The work addresses reliable hyperparameter selection by casting it as a multiple hypothesis testing problem and formalizing the Learn-Then-Test (LTT) framework as a two-stage process that yields a subset of reliable hyperparameters with statistical guarantees. It surveys various risk measures, including $R_{\text{avg}}$ and $R_q$, and extends LTT to handle multi-objective criteria, side information via reliability graphs, and adaptive, sequential testing with e-values. Guarantees are provided through FWER control (Bonferroni, Fixed Sequence) and FDR control (DAGGER-based RG-PT), as well as Pareto-front based multi-objective testing. The framework is motivated by practical deployments in engineering domains such as communication systems, where formal risk bounds enable safer, more trustworthy hyperparameter choices.

Abstract

Hyperparameter selection is a critical step in the deployment of artificial intelligence (AI) models, particularly in the current era of foundational, pre-trained, models. By framing hyperparameter selection as a multiple hypothesis testing problem, recent research has shown that it is possible to provide statistical guarantees on population risk measures attained by the selected hyperparameter. This paper reviews the Learn-Then-Test (LTT) framework, which formalizes this approach, and explores several extensions tailored to engineering-relevant scenarios. These extensions encompass different risk measures and statistical guarantees, multi-objective optimization, the incorporation of prior knowledge and dependency structures into the hyperparameter selection process, as well as adaptivity. The paper also includes illustrative applications for communication systems.

Figures (4)

• Figure 1: Packet delay distribution for LTT and QLTT in a resource allocation problem (adapted from farzaneh2024quantile by using a different calibration data set $\mathcal{Z}$).
• Figure 2: Illustration of the operation of PT for one reliability risk function $R_1(\lambda)$ to be controlled below the threshold $\alpha$ and one auxiliary risk function $R_2(\lambda)$ to be minimized. (a) Find the subset $\Lambda_\text{OPT}$ lying on the estimated Pareto front; (b) Perform MHT via FST to identify the subset $\hat{\Lambda}_\mathcal{Z}$ of reliable hyperparameters.
• Figure 3: An example of prior information on the relative reliability of hyperparameters.
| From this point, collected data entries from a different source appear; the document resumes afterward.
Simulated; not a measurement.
{"formula": "Ag2MnGeS4", "space_group": "I-4", "property": "surface energy and band edges", "of": {"face": "(0 0 1)", "terminations": ["Ag (out of AgMn), with 2 S at 1.40 Å beneath it as cut", "Mn (out of AgMn), with 2 S at 1.40 Å beneath it as cut"]}, "method": {"name": "r²SCAN on a slab", "program": "dft"}, "notes": ["The cut shares one plane's atoms unevenly between the two sides, and a face that ends in a whole plane can have very different values.", "The cut breaks 6.1 Ag–S (2.54 Å) and 6.1 Mn–S (2.41 Å) bonds per nm², for the two new faces together.", "The slab's two sides differ, so its energy and stress are their means, and any pair of numbers is in the order of the terminations.", "The slab is bare and stoichiometric. A learned potential (PET-OMat) chose its cut.", "The remaining notes are on the crystal's structure and ground state.", "r²SCAN can choose the wrong magnetic order, or give one to a crystal that really has none."], "caution": "Some of these results are doubtful; see the notes after them.", "structure": {"cell": {"a": 5.735, "c": 10.742}, "sites": [["Ag", "2a", 0, 0, 0], ["Ag", "2c", 0, 0.5, 0.25], ["Mn", "2b", 0, 0, 0.5], ["Ge", "2d", 0, 0.5, 0.75], ["S", "8g", 0.2147, 0.2654, 0.6301]], "relaxed_in": "r²SCAN", "starting_structure": "a calculated one, made by putting other elements into a structure from the Materials Project or the Crystallography Open Database and relaxing it with the learned potential PET-OMat", "slab": {"atoms": 32, "thickness_A": 21.5, "surface_cell": {"a": 5.73, "b": 5.73, "gamma": 90.0}}}, "values": {"mean_surface_energy_J_per_m2": null, "ionisation_energy_eV": null, "electron_affinity_eV": null}, "ground_state": {"method": "r²SCAN", "program": "dft", "energy_above_hull_meV_per_atom": 0, "magnetic_order": "antiferromagnetic"}, "notes_on_the_results": {"notes": ["As cut, the slab has an electric field inside, from a polar cut or from charge that passes between its sides, and it wasn't relaxed. Another termination of this face needn't have one. Such a field tilts a slab's levels, and makes its energy depend on its thickness. So its figures are unreliable, and none is given as a value.", "The remaining notes are on the crystal's structure and ground state.", "Without a U, the gap in r²SCAN of a compound with moments on an open d shell can be several times too narrow."], "on_the_method": {"known_error": "None applies, since it gives no value."}}, "run_times": {"this_property": ["The learned potential PET-OMat, first guess at the structure, which DFT may not use (16 atoms): 9 s on 4 vCPUs (AMD EPYC).", "The learned potential PET-OMat, screening and relaxations of candidate slabs, 6 runs: from 61 s (at most 96 atoms, 1 face) to 8.6 min (at most 96 atoms, 13 faces) on 16 vCPUs, summing to 16 min.", "r²SCAN single point, 21 runs (spin-polarised): from 34 s (32 atoms, 16 k-points, cell with vacuum) to 31 min (96 atoms, 35 k-points, cell with vacuum) on 16 vCPUs, summing to 2.0 h.", "r²SCAN single point, 6 runs (16 atoms, spin-polarised): from 21 s (36 k-points) to 55 s (108 k-points) on 4 vCPUs, summing to 3.6 min.", "r²SCAN single point (48 atoms, 12 k-points, spin-polarised, cell with vacuum): 5 s on one H100 GPU.", "r²SCAN single point, 2 runs (128 atoms, 25 k-points, spin-polarised, cell with vacuum): 20 to 22 min each on 32 vCPUs (Intel Xeon).", "r²SCAN relaxation in a fixed cell, 4 runs (spin-polarised, cell with vacuum): from 60 s (48 atoms, 4 k-points, 9 steps) to 5.3 min (80 atoms, 9 k-points, 6 steps) on 16 vCPUs, summing to 10 min.", "r²SCAN single point with band energies, 2 runs (80 atoms, bands at 17 k-points, spin-polarised, cell with vacuum): 5.6 min (6 k-points) and 7.9 min (12 k-points) on 16 vCPUs (AMD EPYC).", "r²SCAN single point with band energies (16 atoms, 18 k-points, bands at 1 k-point, spin-polarised): 18 s on 4 vCPUs (AMD EPYC).", "HSE06 single point with band energies (16 atoms, 18 k-points, bands at 4 k-points, spin-polarised): 68 s on 16 vCPUs (Intel Xeon).", "HSE06 single point, 2 runs (48 atoms, 4 k-points, spin-polarised, cell with vacuum): 3.5 to 7.8 min each on 16 vCPUs.", "Together these used 69 vCPU-hours and 5 s of an H100.", "These runs were for 9 cuts of its faces together."]}}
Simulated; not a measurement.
{"series": "Core-level shifts of the host's atoms around a guest on a site of Ge next to Sn on a site of Ge in germanium", "what_changes": "the guest and the charge, and with them at times the shape or the kind of site", "about": "These values are gathered from the members' own records, and the series may have further members that aren't given here. A pair of members is compared in the methods that have both. The methods disagree on it if two put it in opposite orders, each by more than any stated margin, and it's otherwise too close to tell if one is within that margin. Signs are counted likewise. A percentage is null where the mean size is within the margin. Agreement between methods doesn't show that they're right.", "quantities": [{"quantity": "the Ge 2p shift of the defect's own Ge, or else of the one whose bonds it changes most, or if our count of bonds finds none, of the one within 5.5 Å that has the largest initial-state shift, against its own site in the perfect crystal (or, if it's on none, the mean of the sites), in eV", "methods_and_checks": ["Each is a ΔSCF shift in VASP, with a whole core hole, on r²SCAN's structure in a cell of 216 sites, and is positive for a higher binding energy. A small v is a vacancy. This method missed its lab check: r²SCAN's shifts of hosts' atoms were a mean 56% off those measured for the same bonds at surfaces, at interfaces and in films, mostly too large at charged defects and too small at neutral ones, and its shifts of guests were 89% off. That of Si–H in silicon had the wrong sign, and no metal's line was checked. With one k-point, atoms that should be alike beside a deep defect in silicon have differed by up to 0.1 Å, and by 0.27 eV (25 to 50%) in r²SCAN's initial-state shift, and the most shifted of them is the one given. This host's narrow gap probably gives it the same error."], "members": [{"member": "B_Ge–Sn_Ge(-1)", "note": "The Ge is on or near a site of its own, 2.6 Å from the nearest part of the defect, and has 3 Ge at 2.44 to 2.45 Å and 1 Sn at 2.61 Å.", "r²SCAN": -0.35, "HSE06": -0.35, "PBEsol": -0.32}, {"member": "C_Ge–Sn_Ge(0)", "note": "The Ge is on or near a site of its own, 2.1 Å from the nearest part of the defect, and has 1 C at 2.08 Å and 3 Ge at 2.48 to 2.50 Å.", "r²SCAN": 0.34, "HSE06": 0.36, "PBEsol": 0.3}, {"member": "N_Ge–Sn_Ge(+1)", "note": "The Ge is on or near a site of its own, 2.1 Å from the nearest part of the defect, and has 1 N at 2.09 Å and 3 Ge at 2.49 to 2.52 Å. With the hole the lowest empty level lies only 0.05 eV in r²SCAN above the highest filled one, at this k-point. So some charge may have fallen towards that hole, or another final state may lie close by, and this shift is less sure.", "r²SCAN": 0.81, "HSE06": 0.89}, {"member": "N_Ge–Sn_Ge(-1)", "note": "The Ge is on or near a site of its own, 1.9 Å from the nearest part of the defect, and has 1 N at 1.91 Å and 3 Ge at 2.44 to 2.55 Å.", "r²SCAN": 0.17, "HSE06": 0.19, "PBEsol": 0.14}, {"member": "Si_Ge–Sn_Ge(0)", "note": "The Ge is on or near a site of its own, 2.6 Å from the nearest part of the defect, and has 3 Ge at 2.44 Å and 1 Sn at 2.58 Å.", "r²SCAN": -0.11, "HSE06": -0.11, "PBEsol": -0.09}], "agreement": {"margin": 0.1, "all methods": {"on_each_member's_sign": {"agree": 4, "disagree": 0, "too_close_to_tell": 1}, "on_each_pair's_order": {"agree": 10, "disagree": 0}}, "HSE06 against r²SCAN": {"on_each_member's_sign": {"agree": 5, "disagree": 0}, "on_each_pair's_order": {"agree": 10, "disagree": 0}, "mean_difference": 0.024, "mean_absolute_difference_as_percent_of_the_mean_size": 6.7, "mean_absolute_difference_in_changes_between_members_as_percent_of_their_mean_size": 6.5}, "PBEsol against r²SCAN": {"on_each_member's_sign": {"agree": 3, "disagree": 0, "too_close_to_tell": 1}, "on_each_pair's_order": {"agree": 6, "disagree": 0}, "mean_difference": -0.005, "mean_absolute_difference_as_percent_of_the_mean_size": 12.4, "mean_absolute_difference_in_changes_between_members_as_percent_of_their_mean_size": 11.1}}}]}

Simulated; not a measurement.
{"material": "amorphous As₂₁Ge₂₁S₅₈", "nominal_atomic_percent": {"As": 21.0, "Ge": 21.0, "S": 58.0}, "how_its_cells_were_made": "A learned potential (a NEP) cooled 6 melts of about 100 atoms (starting temperature 1200 K) at 0.7 K/ps, under 0.3 GPa, and another, PET-MAD, annealed them. VASP, in r²SCAN+rVV10 without spin, then relaxed each glass's atoms and volume at 0 K. The melts were cooled under a load, which was chosen to bring six trial glasses near their measured densities. So fast a quench leaves more disorder than a real glass has, and the composition may really crystallise or unmix.", "cell": "Number 1 of 6. One cell's values scatter about the glass's.", "atoms_in_the_cell": {"As": 20, "Ge": 20, "S": 56}, "structure": {"method": "A learned potential's quench, last relaxed in r²SCAN+rVV10 by our DFT code.", "cubic_cell_side_angstrom": 13.675, "positions_angstrom": {"As": [[1.96, 3.59, 4.16], [2.91, 1.11, 6.82], [6.28, 1.48, 8.4], [2.98, 0.86, 12.76], [12.61, 13.41, 5.6], [7.35, 12.97, 7.79], [12.79, 7.63, 4.32], [11.0, 0.79, 7.22], [12.57, 1.18, 3.45], [3.11, 0.54, 2.57], [8.99, 13.14, 9.67], [8.6, 3.88, 3.26], [4.99, 0.6, 5.44], [1.72, 2.57, 1.85], [1.26, 10.94, 3.86], [7.95, 6.2, 1.27], [0.68, 6.94, 7.13], [12.35, 5.91, 6.1], [8.03, 10.11, 13.48], [12.93, 10.36, 2.55]], "Ge": [[8.38, 2.83, 10.9], [11.35, 3.76, 9.4], [7.93, 7.11, 3.62], [11.81, 11.16, 10.26], [2.88, 5.43, 0.24], [0.75, 4.02, 11.39], [7.42, 10.47, 3.53], [10.6, 8.38, 12.26], [1.33, 12.33, 8.78], [5.38, 7.64, 8.57], [5.74, 8.6, 5.83], [4.51, 12.27, 10.26], [2.98, 5.42, 9.2], [9.69, 13.29, 4.2], [2.22, 8.74, 1.2], [3.79, 7.74, 11.6], [9.41, 6.01, 11.03], [7.6, 13.02, 11.72], [13.31, 4.54, 4.29], [0.06, 0.3, 11.46]], "S": [[7.24, 8.11, 7.45], [7.82, 12.64, 3.2], [8.84, 5.5, 4.87], [3.03, 10.13, 2.73], [0.7, 0.71, 9.38], [13.53, 2.29, 12.49], [5.73, 7.19, 4.15], [6.67, 4.55, 2.16], [0.32, 12.37, 2.37], [3.61, 3.5, 0.99], [11.79, 12.9, 11.65], [4.3, 13.64, 0.68], [6.59, 9.82, 1.56], [4.73, 1.81, 3.56], [2.84, 6.76, 2.0], [1.4, 1.64, 5.18], [10.01, 9.24, 0.57], [13.1, 5.04, 9.94], [11.59, 3.11, 4.11], [2.3, 12.61, 6.8], [11.06, 11.83, 5.19], [0.04, 9.07, 0.88], [9.97, 5.45, 8.93], [10.76, 0.36, 2.41], [1.96, 5.07, 7.25], [5.47, 8.7, 10.52], [5.85, 10.69, 5.1], [5.18, 5.44, 8.9], [10.59, 2.61, 11.16], [1.47, 12.84, 12.72], [4.6, 5.95, 12.6], [5.49, 11.8, 8.32], [3.91, 8.46, 7.11], [8.99, 9.05, 4.22], [9.26, 1.18, 5.76], [9.68, 10.99, 9.56], [7.24, 1.52, 12.27], [11.05, 6.22, 12.54], [3.18, 9.4, 12.95], [0.82, 5.5, 13.09], [5.78, 11.71, 12.01], [9.77, 4.92, 1.6], [8.11, 2.75, 8.68], [13.13, 11.14, 8.43], [11.99, 2.81, 7.48], [12.38, 9.21, 11.18], [2.16, 7.28, 10.12], [13.0, 6.1, 2.69], [1.26, 7.87, 5.13], [7.71, 4.78, 11.74], [2.63, 11.04, 10.04], [6.0, 2.41, 6.36], [4.08, 0.71, 10.73], [8.75, 12.26, 13.48], [2.72, 3.6, 10.48], [8.8, 8.14, 10.94]]}}, "density": {"method": "The volume that VASP's r²SCAN+rVV10 gave after the learned potential's quench.", "known_error": "It was about 4% under the measured density in 32 chalcogenide glasses and films.", "g_per_cm3": 3.08}, "thermal_conductivity": {"method": "Calculated by the harmonic theory of Allen and Feldman, in r²SCAN+rVV10 without spin, by our plane-wave PAW DFT code. That relaxed the cell's atoms again at its volume, to 0.003 eV/Å, and found its force constants by perturbation theory, at 300 eV and Γ. They were interpolated to 4×4×4 wavevectors, with the long-ranged forces of the Born charges. A mode's diffusivity sums its couplings to the others by the heat flux, and we gave that sum's delta function a Gaussian's standard deviation of 0.62 meV, which is four spacings of the lower half of the modes. The modes have Bose–Einstein statistics, and the structure is frozen at every temperature. Anharmonicity, the long free paths of sound waves, any electrons' heat and a film's interfaces are left out.", "known_error": "It usually reads low, and it failed its check on changes. For about 35 chalcogenide glasses and films at room temperature, it gave a median of about 0.75 of the measured value, and 0.6 to 1.15 for eight in ten. Most bulk selenides read about 0.7, as did Ge₂Sb₂Te₅, the best-measured film, while one laboratory's films and two Te-rich glasses mostly read high. It followed the changes among bulk Ge–Ga–Se glasses, but among like tellurides it did worse than assuming none. Other temperatures are unchecked, and many such glasses soften or crystallise below 600 K.", "at_300_k_w_per_m_k": 0.208, "along_x_y_and_z_at_300_k_w_per_m_k": [0.195, 0.211, 0.219], "by_temperature_w_per_m_k": {"100 K": 0.165, "150 K": 0.186, "200 K": 0.197, "250 K": 0.204, "300 K": 0.208, "400 K": 0.213, "500 K": 0.215, "600 K": 0.217}}, "dielectric_response": {"method": "Perturbation theory in r²SCAN+rVV10 by our DFT code, on one shifted k-point, with the ions' part from the harmonic modes at Γ. One soft mode can dominate that part in a cell.", "known_error": "These weren't checked against measurements, and defect levels in a quenched cell's gap can inflate them. In 99 chalcogenide cells the electronic constant was a median 6% above that of a method in VASP, and the static one 9%.", "electronic_dielectric_constant": 5.47, "static_dielectric_constant": 7.5, "mean_born_charges_e": {"As": 1.13, "Ge": 2.63, "S": -1.34}}, "run_times": ["r²SCAN+rVV10 relaxation, perturbation theory with a field and Allen–Feldman sums in our DFT code (96 atoms): 518 s on 16 vCPUs (AMD EPYC)."]}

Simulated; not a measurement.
{"formula": "BiMnO3", "space_group": "C2/c", "property": "surface energy and work function", "of": {"face": "(0 0 1)", "termination": "half a plane of Mn, with O at 0.76 Å beneath it as cut"}, "method": {"name": "r²SCAN on a slab", "program": "dft", "known_error": "In our r²SCAN tests on four faces of Fe and Ni, work functions were 0.25 to 1.0 eV too low, and Fe's mean surface energy matched measurement; other magnets' are untested."}, "notes": ["The slab was started in the crystal's magnetic order, and no other was tried at the face.", "The surface stress is rough: in our test on one face of a metal, it went from 0.8 to 1.9 N/m with the mesh and the thickness.", "The moments are sizes, for each element's outermost atoms, however deep those lie. Each is within a sphere whose radius is about 0.4 of its atom's shortest bond, so a change in that bond at the face changes the value by that alone.", "The cut leaves half of one plane on each side, and a face that ends in a whole plane can have very different values.", "The cut breaks 11.3 Mn–O (1.93 to 1.98 Å) and 7.5 Bi–O (2.46 Å) bonds per nm², besides 7.5 Bi–O (2.85 Å) contacts, for the two new faces together.", "The slab's atoms weren't shaken in DFT, so any distortion that orders the orbitals at the face may have been missed. In our tests with a U on six faces whose ions have a choice of orbitals, shaking lowered two surface energies, by 12 and 23%.", "The slab is bare and stoichiometric. A learned potential (PET-OMat) chose its cut and starting positions, from which r²SCAN relaxed it, with its middle held. A reconstruction may have been missed, and no other thickness was tried.", "The values leave out spin–orbit coupling.", "The remaining notes are on the crystal's structure and ground state.", "Without a U, r²SCAN can turn an insulating oxide or halide with moments into a metal.", "r²SCAN can give a metal moments that are too large, or that the real one lacks, and can choose the wrong order."], "caution": "Some of these results are doubtful; see the notes after them.", "structure": {"cell": {"a": 9.59, "b": 5.534, "c": 9.67, "beta": 108.15}, "sites": [["Bi", "8f", 0.134, 0.2092, 0.6274], ["Mn", "4c", 0.25, 0.25, 0], ["Mn", "4e", 0, 0.243, 0.25], ["O", "8f", 0.0908, 0.1916, 0.0831], ["O", "8f", 0.1589, 0.4663, 0.3804], ["O", "8f", 0.1499, 0.0375, 0.8422]], "relaxed_in": "r²SCAN", "starting_structure": "a calculated one from the Materials Project", "slab": {"atoms": 80, "thickness_A": 18.4, "surface_cell": {"a": 5.54, "b": 9.59, "gamma": 90.0}}}, "values": {"surface_energy_J_per_m2": 1.15, "work_function_eV": 3.48, "tensile_surface_stress_averaged_over_directions_N_per_m": 0.1, "outer_atoms_move_out_from_slab_middle_A": {"Mn": -0.3}, "moment_within_spheres_of_topmost_atoms_μB": {"Mn": 3.53}, "their_moment_within_spheres_in_the_crystal_μB": {"Mn": 3.02}}, "ground_state": {"method": "r²SCAN", "program": "dft", "energy_above_hull_meV_per_atom": 34, "magnetic_order": "ferromagnetic", "kind_of_order_is_decided_in_this_method": false}, "notes_on_the_results": {"notes": ["In r²SCAN+U (U = 1.7 eV on Mn) the crystal has a gap of 0.31 eV. Here it's relaxed and cut without the U, which our slabs keep only for closed shells, or for magnets with a clear gap. The slab's d or f electrons may still have settled in other orbitals than the crystal's, which isn't checked directly.", "Another cut of this face gives 1.15 J/m², as the mean of its two sides.", "Another cut of this face gives 1.12 J/m², as the mean of its two sides.", "The remaining notes are on the crystal's structure and ground state.", "A state with opposed spins, which keeps the starting structure's unequal bonds, lies a little higher, and the real crystal may be in it."]}, "run_times": {"this_property": ["The learned potential PET-OMat, first guess at the structure, which DFT may not use (20 atoms): 11 s on 4 vCPUs (AMD EPYC).", "The learned potential PET-OMat, screening and relaxations of candidate slabs, 3 runs (at most 96 atoms): from 2.0 min (1 face) to 11 min (15 faces) on 16 vCPUs (AMD EPYC), summing to 17 min.", "r²SCAN relaxation in a fixed cell, 5 runs (spin-polarised, cell with vacuum): from 4.6 min (60 atoms, 28 k-points, 9 steps) to 13 min (80 atoms, 28 k-points, 10 steps) on 16 vCPUs (AMD EPYC), summing to 37 min.", "r²SCAN single point, 10 runs (spin-polarised): from 2.0 min (20 atoms, 800 k-points) to 11 min (40 atoms, 480 k-points) on 16 vCPUs, summing to 54 min.", "r²SCAN single point with band energies (40 atoms, 100 k-points, bands at 38 k-points, spin-polarised, cell with vacuum): 4.8 min on 16 vCPUs (AMD EPYC).", "Together these used 30 vCPU-hours.", "These runs were for 5 cuts of its faces together."]}}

Hyperparameters corresponding to a higher energy consumption are considered more reliable, and put at a higher level in the RG. Only if these configurations are deemed reliable do we proceed to test hyperparameters with better energy efficiency, which may also improve other performance criteria such as fairness.
• Figure 4: Comparison of (a) Bonferroni method, (b) FST, and (c) DAGGER testing methods.